— TASK REQUIREMENTS —
From the news report on the Minneapolis immigration crackdown, list every named person who is given a government office or political title, together with that office or title.

— STUDY TEXT —

MINNEAPOLIS: The Trump administration faced intensifying pressure Sunday over its mass immigration crackdown in Minneapolis, after federal agents shot dead a second US citizen and graphic cell phone footage again contradicted officials’ immediate description of the incident.
Federal agents shot and killed Alex Pretti, a 37-year-old ICU nurse, early Saturday while scuffling with him on an icy roadway in the Midwestern city, less than three weeks after an immigration officer fired on Renee Good, also 37, killing her in her car.
President Donald Trump’s administration quickly claimed that Pretti had intended to harm the federal agents — as it did after Good’s death — pointing to a pistol it said was discovered on him.
However, video shared widely on social media and verified by US media showed Pretti never drawing a weapon, with agents firing around 10 shots at him seconds after he was sprayed in the face with chemical irritant and thrown to the ground.
The video further inflamed ongoing protests in Minneapolis against the presence of federal agents, with around 1,000 people participating in a demonstration Sunday.
After top officials described Pretti as an “assassin” who had assaulted the agents, Pretti’s parents issued a statement Saturday condemning the administration’s “sickening lies” about their son.
Asked Sunday what she would say to Pretti’s parents, Homeland Security Secretary Kristi Noem said: “Just that I’m grieved for them.”
“I truly am. I can’t even imagine losing a child,” she told Fox News show “The Sunday Briefing.”
She said more clarity would come as an investigation progresses.
US Deputy Attorney General Todd Blanche, speaking to NBC’s “Meet the Press,” also said an investigation was necessary to get a full understanding of the killing.
Asked if agents had already removed the pistol from Pretti when they fired on him, Blanche said: “I do not know. And nobody else knows, either. That’s why we’re doing an investigation.”

‘Joint’ probe

Their comments came after multiple senators from Trump’s Republican Party called for a thorough probe into the killing, and for cooperation with local authorities.
“There must be a full joint federal and state investigation,” Senator Bill Cassidy of Louisiana said.
The Trump administration controversially excluded local investigators from a probe into Good’s killing.
Minnesota’s Democratic Governor Tim Walz posed a question directly to the president during a press briefing Sunday, asking: “What’s the plan, Donald Trump?“
“What do we need to do to get these federal agents out of our state?“
Thousands of federal immigration agents have been deployed to heavily Democratic Minneapolis for weeks, after conservative media reported on alleged fraud by Somali immigrants.

— DATA BELOW —

DFT results

Crystal & Symmetry & Method & Result \\
\hline
MgCu3Zn3 intermetallic & P6_3/m, No. 176 & r²SCAN & plasma frequency 7.10 eV; rms Fermi velocity 9.94 ×10⁵ m/s; resistivity times mean free path 10.1 ×10⁻¹⁶ Ω m²; lowest plasma frequency 6.51 eV; highest plasma frequency 8.14 eV; resistivity times mean free path along best axis 8.26 ×10⁻¹⁶ Ω m² \\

— PROBLEM SOLUTION —
- Donald Trump: President
- Kristi Noem: Homeland Security Secretary
- Todd Blanche: US Deputy Attorney General
- Bill Cassidy: Senator, of Louisiana
- Tim Walz: Minnesota's Democratic Governor